A local politician in a bit of tasteless theater said such parents should be charged with child abuse, I thought perhaps he could do his part to help them by sparing a room in his mansion as a “love hotel” for poor couples. :slight_smile:

My wife lived in a one bedroom apartment with her parents when she was a little girl in China. According to her, they used the “gee, I hope the kids are asleep” technique.

Even in cities, many households kept animals, anything from chickens to pigs to cows and horses. And if you didn’t you saw them everywhere. Sex was something every kid saw close hand their whole lives.

And so with people. You did everything in one room - including using chamber pots. You grew up with it and did it as an adult. Sex was a fact of life. So was childbirth, although the menfolk might be shooed from the room.

Privacy was a middle-class invention of the mid-19th century. The lower classes couldn’t afford such luxuries until well into the 20th century.

Well, for one, sex with all 14 children would require a very big bed. :slight_smile:

Thanks for the replies. Perhaps I am applying today’s standards to this. As mentioned above, if one were to do that today I could see DFACS being called in. I guess swinging from the rafters, tied up to the bed sex was out though.

Yes; you saved that for when you went to visit your mistress. :wink:

I’ve heard a story about how, back in the day when a two-room apartment often had one entire working family in each room, the door between the two rooms was only ever closed for one reason, and one reason only - not sex, as one could perhaps have guessed, but for when the husband was going to give the wife a beating. That was considered private, personal, not for the neighbours to witness, or what have you.

Something I once heard, could well be untrue.

Using other people’s showers? How does that work?

Not strangers obviously but friends and family :slight_smile:

Ok like our house has two showers on opposite ends on the top floor, when my nephew still lived on one end he had that shower to himself and his teen male friends started using it regularly I assume because having your mom or almost same age sister walking in on you with morning wood or whatever is pretty embarrassing.

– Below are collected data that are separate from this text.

First-principles data

compound; theory; shortest distance across [Å]; interface dipole [eV]
Rh(111)/HfS2(0001) interface; r2SCAN+rVV10; 2.23; -0.13
P63/mmc Pt2B(0001) on R-3c LaAlO3(11-20); r2SCAN+rVV10; 2.07; 1.29
Cr2AlC(10-10)/AlSb(110) interface; r2SCAN+rVV10; 2.19; 0.00
TaO2(110)/Cs2Se3(110) interface; r2SCAN+rVV10; 2.56; 1.12
TiSi(110)/InP(110) interface; r2SCAN+rVV10; 2.25; -0.37
P63/mmc Ta2AlC(0001) on Cmcm SnSe(111); r2SCAN+rVV10; 2.56; 0.62
Zr(10-10)/YCrO3(110) interface; r2SCAN+rVV10; 2.08; 0.31
P63/mmc Ta2GaC(0001) on Fm-3m MgS(100); r2SCAN+rVV10; 2.61; 2.38
Fm-3m CoSi2(110) on Pnma Sr2Si(100); r2SCAN+rVV10; 3.14; 2.83
I4/mmm Mn2Au(001) on P63/mmc WSe2(0001); r2SCAN+rVV10; 2.67; 0.41
Mo(110)/Ca2Al2O5(010) interface; r2SCAN+rVV10; 2.02; 1.17
Mo2B(101)/Te(10-10) interface; r2SCAN+rVV10; 2.26; -0.35
Pm-3m YbPd(110) on P-43m Cu3TaSe4(110); r2SCAN+rVV10; 2.57; -0.32
ZrPtGe(100)/t-HfO2(001) interface; r2SCAN+rVV10; 2.12; -0.38
Pm-3m YZn(110) on I41/amd ScVO4(110); r2SCAN+rVV10; 2.10; -1.31
Sr2Ge(001)/SiO2(101) (P4_12_12) interface; r2SCAN+rVV10; 2.40; -3.06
First-principles data

compound & space group & method & result \\
\hline
Sr2CaAu & Cmcm & r²SCAN & imaginary dielectric function ε$_2$ (interband only) at 3 eV 2.2; imaginary dielectric function ε$_2$ (interband only) at 5 eV 3.3 \\
Pd4Cu3In2 & C2/m & r²SCAN & imaginary dielectric function ε$_2$ (interband only) at 0.5 eV 43; imaginary dielectric function ε$_2$ (interband only) at 0.75 eV 22; imaginary dielectric function ε$_2$ (interband only) at 1 eV 13; imaginary dielectric function ε$_2$ (interband only) at 1.25 eV 17; imaginary dielectric function ε$_2$ (interband only) at 1.5 eV 17; imaginary dielectric function ε$_2$ (interband only) at 2 eV 12 \\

Simulation summary

half-Heusler CoZrAs
functional: HSEsol
calculated band gap: 1.8 eV

Ni₃PtGeSi₃ (No. 6), uniaxial strain ε = -3% along [100]
functional: DFT (LDA)
calculated band gap: 0.0 eV

Ba2PCl (R-3m)
functional: DFT-PBEsol
calculated band gap: 1.0 eV

CsNbO3 (P4mm)
functional: HSE06@PBE
calculated band gap: 3.5 eV

2H-CuAlO2 (P63/mmc), -1% biaxial strain in the (0001) plane
functional: DFT-HSE06
calculated band gap: 3.5 eV

GaBiN₂ (No. 166)
functional: optB88-vdW
calculated band gap: 0.0 eV

HfLaNO₂ (No. 51)
functional: B3LYP
calculated band gap: 2.8 eV
lab value: HfLaNO2 (Pnma): band gap 3.35 eV

beta-BiAgSe₂, biaxial ε_∥ = -2.4%, (112̄0) plane
functional: DFT-PBEsol
calculated band gap: 0.0 eV
lab value: unstrained BiAgSe2 (P-3m1): band gap 0.6 eV (at an unstated temperature)

HfS₂ (No. 205)
functional: LDA (VWN)
calculated band gap: 0.3 eV
lab value: HfS2 (P-3m1): band gap 1.9 eV

TiHfPb₂O₆ (No. 225), biaxial ε_∥ = +1.5%, (001) plane
functional: GW (G0W0 from PBE)
calculated band gap: 2.6 eV

Co₅Ge₂Si₃ (No. 123), biaxial ε_∥ = +0.75%, (001) plane
functional: DFT-PBEsol
calculated band gap: 0.0 eV

Al3B5N8 (Cm)
functional: HSE06@PBE
calculated band gap: 4.7 eV

Pt₃Mg₃As₄ (No. 215)
functional: DFT-PBE
calculated band gap: 0.0 eV

Co4Ni4Ge3Si5 (Pm)
functional: DFT-r2SCAN
calculated band gap: 0.0 eV

antifluorite K₂Se (No. 225)
functional: PBE0@PBE
calculated band gap: 3.9 eV

Sc₇Mg (No. 187), biaxial ε_∥ = -2.4%, (0001) plane
functional: DFT-PBEsol
calculated band gap: 0.0 eV

In₂O₃ (No. 164)
functional: DFT-PBEsol
calculated band gap: 0.7 eV
lab value: In2O3 (cubic, Ia-3): band gap 2.8 eV (direct)

baddeleyite-type HfO₂, biaxial ε_∥ = +2%, (001) plane
functional: HSE06@PBE
calculated band gap: 5.7 eV
lab value: unstrained HfO2 (monoclinic, P21/c): band gap 5.7 eV

PbHfBa₂O₆ (No. 123)
functional: RPBE
calculated band gap: 0.6 eV

ilmenite AgSbO₃ (No. 148)
functional: DFT-HSE06
remark: doubtful: the step to a band edge, which was taken from another method's bands, may not hold here
calculated band gap: 1.6 eV
lab value: band gap 2.5 eV (ilmenite, ceramic, 300 K, spectroscopic ellipsometry)

GeSi₃ (No. 8)
functional: GFN1-xTB (tight binding)
calculated band gap: 0.4 eV

MoSSe (No. 187), uniaxial strain ε = -2.4% along [11̄00]
functional: DFT (LDA)
calculated band gap: 0.8 eV
lab value: MoSSe (Janus 1H monolayer, P3m1): optical gap 1.75 eV (monolayer, 77 K, photoluminescence)

Al₃In₂NP₄ (No. 8), biaxial ε_∥ = +1%, (010) plane
functional: HSE06@PBE
calculated band gap: 1.2 eV

LiAlTe2 (R3m)
functional: rev-vdW-DF2
calculated band gap: 0.3 eV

Wouldn’t walking over to your friend’s house with morning wood be even worse?

Do people in one room apartments not even have doors for the bathrooms, then? (You mentioned something about screens in your other post, but seriously, not even a door?)

You’re probably showering at night before going home to sleep.

Not usually if you mean something with a lock, the toilet and shower are usually just depressions into one wall blocked from view by a wooden screen or shower curtain.
Like I said the family has adjusted to this and its usually one group of parents with kids, there is certainly no one interested in watching you use the toilet and teens usually start either leaving or building separate rooms for themselves.

As for showers, people didn’t bathe every day like they do now. It might have been a once a week event. Saturday night was the time of choice for many so that they would be clean for church on Sunday morning.

Also, back in history, rich people had 4-poster beds with curtains around them. And servants who slept in the same room. Curtains were partially for warmth, but also for semi-privacy. Sex inside the bed could be heard, but not seen. And that was considered private enough, for that time.

Where I live, immigrant workers live in conditions just like those or worse. Recently there was a house fire and a small house was destroyed; four families had to find other lodging.

Remember that it used to get DARK. In a pitch-black room, kids asleep, under a pile of blankets, hurried muffled sex would not be that obvious.

The house we toured had what they called a hip bath that was in one of the rooms. It was nothing more than a big bucket that came up hip high. You filled it with water and bathed in the bedroom. When you were finished, we were told, the bath was passed on to the next family member who took a bath in your dirty water. Rinse, repeat… When finished the water was dumped outside. No bathrooms, outhouses were standards for the day.